COBSEA strategies and action plans on marine litter

To address these regional and global threats and guide action in line with the Sustainable Development Goals (SDG), COBSEA participating countries adopted the Strategic Directions 2018-2022 and a revised Regional Action Plan on Marine Litter (RAP MALI) in 2019. 

In their Strategic Directions 2018-2022, COBSEA participating countries have set out to address land-based pollution, with a focus on nutrients, sediments and wastewater; and marine litter and microplastics. Human activities on land are a major threat to the health, productivity and biodiversity of the marine environment in East Asian Seas. An estimated 80 per cent of all marine pollution is caused by human activities on land in the form of solid waste leakage including plastic from inadequate waste management; sewage disposal in rivers and coastal waters; urban storm-water run-off; sediment mobilization; inadequately treated waters from industries; discharges of phosphorus and nitrogen used in agriculture; and dumping of heavy metals and persistent organic pollutants.

Sea-based marine pollution includes abandoned, lost or otherwise discarded fishing gear, oil spills and pollution from sea-based activities such as shipping and tourism that threaten marine and coastal ecosystems.

The overall goal of the COBSEA RAP MALI 2019 is to consolidate, coordinate, and facilitate cooperation, and implement the necessary environmental policies, strategies and measures for sustainable, integrated management of marine litter in the East Asian Seas region. The RAP MALI comprises four main actions:

  • Action 1: Preventing and reducing marine litter from land-based sources
  • Action 2: Preventing and reducing marine litter from sea-based sources
  • Action 3: Monitoring and assessment of marine litter
  • Action 4: Activities supporting the implementation of the COBSEA RAP MALI

The COBSEA Secretariat coordinated closely with other Regional Seas programmes, the Global Partnership on Marine Litter (GPML) and the Global Programme of Action for the Protection of the Marine Environment from Land-based Activities (GPA) to support effective action in the East Asian Seas region to achieve SDG target 14.1: to prevent and significantly reduce marine pollution of all kinds and in particular from land-based activities.

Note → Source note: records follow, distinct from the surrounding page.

a-InGaZnO4 at a low density of 5.24 g/cm³, O atom (neighbours Ga at 1.89 Å (which has 4 O), Zn at 1.94 Å (4 O), In at 2.17 Å (5 O), Zn at 2.21 Å (4 O)), defect-free, quenched sample 1, 1 eV broadening, energy scale calibrated to ZnO's measured peak; r2SCAN with half a core hole (remark: such values missed their lab check; a learned potential made the glass); onset of the O K-edge absorption (where the cross-section reaches 0.25 Mb) 532.47 eV; centroid of the O K-edge absorption (over 528 to 548 eV) 538.48 eV; peak energy of the O K-edge absorption (the only peak) 536.8 eV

rhombohedral AlB$_{4}$P$_{3}$As$_{2}$ (space group R3m) by PBEsol → G$_{Hill}$ 91.71 GPa, Hill Young's modulus E$_{H}$ 221.9 GPa, second-order elastic constant C$_{11}$ 255.8 GPa, second-order elastic constant C$_{12}$ 47.91 GPa, second-order elastic constant C$_{13}$ 56.52 GPa, second-order elastic constant C$_{33}$ 322.2 GPa
monoclinic Sr$_{2}$KTl$_{3}$O$_{4}$ (space group Cm) by r2SCAN+D3(BJ) → G$_{Hill}$ 17.85 GPa, Hill Young's modulus E$_{H}$ 46.25 GPa, maximum phonon frequency at Γ (simulation cell) 435.8 cm⁻¹, mixing energy relative to SrTl$_{2}$O$_{2}$ and SrK$_{2}$O$_{2}$ in the R-3m structure -76.00 meV/atom, VRH Poisson's ratio 0.296, longitudinal sound speed in the polycrystalline material 2.927 km/s
NiWF6 (space group R-3) by PET-OMat-S (machine-learned potential) → G$_{Hill}$ 20.30 GPa, Hill Young's modulus E$_{H}$ 47.40 GPa, second-order elastic constant C$_{11}$ 43.96 GPa, second-order elastic constant C$_{12}$ -2.85 GPa, second-order elastic constant C$_{13}$ 23.61 GPa, second-order elastic constant C$_{33}$ 67.95 GPa
monoclinic gallium vanadate (GaVO$_{4}$) (space group P2/c) by SevenNet-l3i5 (machine-learned potential) (remark: doubtful: the cell is unstable against strain in DFT) → G$_{Hill}$ 48.87 GPa, Hill Young's modulus E$_{H}$ 134.7 GPa, VRH Poisson's ratio 0.378, longitudinal sound speed in the polycrystalline material 7.020 km/s, transverse acoustic velocity v$_{T}$ in polycrystalline form 3.105 km/s, Debye characteristic temperature from elastic data 483.0 K
orthorhombic AuSi$_{2}$P$_{3}$ (space group Imm2) by PET-OMat-S+D3(BJ) (machine-learned potential) → G$_{Hill}$ 45.03 GPa, Hill Young's modulus E$_{H}$ 117.7 GPa, VRH Poisson's ratio 0.307, longitudinal sound speed in the polycrystalline material 5.640 km/s, transverse acoustic velocity v$_{T}$ in polycrystalline form 2.975 km/s, Debye characteristic temperature from elastic data 372.2 K
triclinic ZnZrPbO$_{5}$ (space group P-1) by PBEsol → G$_{Hill}$ 50.05 GPa, Hill Young's modulus E$_{H}$ 134.2 GPa, VRH Poisson's ratio 0.340, longitudinal sound speed in the polycrystalline material 5.365 km/s, transverse acoustic velocity v$_{T}$ in polycrystalline form 2.641 km/s
cubic CdRuPdIn (space group F-43m) by PET-OMat-S (machine-learned potential) → G$_{Hill}$ 52.15 GPa, Hill Young's modulus E$_{H}$ 138.7 GPa, second-order elastic constant C$_{11}$ 173.1 GPa, second-order elastic constant C$_{12}$ 116.8 GPa, second-order elastic constant C$_{44}$ 78.79 GPa, VRH Poisson's ratio 0.330
tetragonal TiRh$_{2}$Cu (space group P4/mmm) by PET-OMat-S (machine-learned potential) → G$_{Hill}$ 74.59 GPa, Hill Young's modulus E$_{H}$ 198.0 GPa, second-order elastic constant C$_{11}$ 261.6 GPa, second-order elastic constant C$_{12}$ 132.8 GPa, second-order elastic constant C$_{13}$ 175.2 GPa, second-order elastic constant C$_{33}$ 231.2 GPa
hexagonal Nb$_{4}$C$_{2}$SnS (space group P-6m2) by PET-OMat-S (machine-learned potential) → G$_{Hill}$ 103.2 GPa, Hill Young's modulus E$_{H}$ 256.1 GPa, second-order elastic constant C$_{11}$ 285.3 GPa, second-order elastic constant C$_{12}$ 80.71 GPa, second-order elastic constant C$_{13}$ 112.3 GPa, second-order elastic constant C$_{33}$ 306.5 GPa
Ru2NiGa (space group P4/mmm) by PET-OMat-S (machine-learned potential) → G$_{Hill}$ 94.51 GPa, Hill Young's modulus E$_{H}$ 248.4 GPa, second-order elastic constant C$_{11}$ 397.9 GPa, second-order elastic constant C$_{12}$ 88.29 GPa, second-order elastic constant C$_{13}$ 190.7 GPa, second-order elastic constant C$_{33}$ 272.3 GPa
Co3Pt6Ni2Pd (space group P-1) by MACE-MPA-0 (machine-learned potential) → G$_{Hill}$ 89.77 GPa, Hill Young's modulus E$_{H}$ 237.9 GPa, maximum phonon frequency at Γ (simulation cell) 227.0 cm⁻¹, VRH Poisson's ratio 0.325, longitudinal sound speed in the polycrystalline material 4.725 km/s, transverse acoustic velocity v$_{T}$ in polycrystalline form 2.407 km/s
trigonal SrGaAs (space group P3m1) by BEEF-vdW → G$_{Hill}$ 20.25 GPa, Hill Young's modulus E$_{H}$ 51.04 GPa, second-order elastic constant C$_{11}$ 65.10 GPa, second-order elastic constant C$_{12}$ 21.57 GPa, second-order elastic constant C$_{13}$ 25.10 GPa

COBSEA initiatives on marine litter

COBSEA is jointly implementing the regional marine litter project SEA circular with the United Nations Environment Programme Regional Office for Asia and the Pacific, with support from the Swedish Government. The project aims to reduce adverse impact of land-based plastic leakage into the marine environment, by ensuring that less plastic is wasted at source and management of the plastic value chain is improved in South East Asia. Considering waste management systems in the region remain largely inadequate to process increasing amounts of plastic waste, the project focuses on the lifecycle stages of (i) Production of plastic products, (ii) Plastic use, and (iii) Collection / sorting / recycling, to ensure that less plastic is wasted and strategically prevent plastic litter entering the ocean. To achieve these objectives, project partners include national and local government agencies; businesses, producers, retailers, and associations in the packaging, consumer and institutional products industry. To promote inclusive whole-of-value-chain planning at the national and regional level, project activities will actively engage civil society, consumers, informal waste workers, and communities most vulnerable to the impacts of marine litter.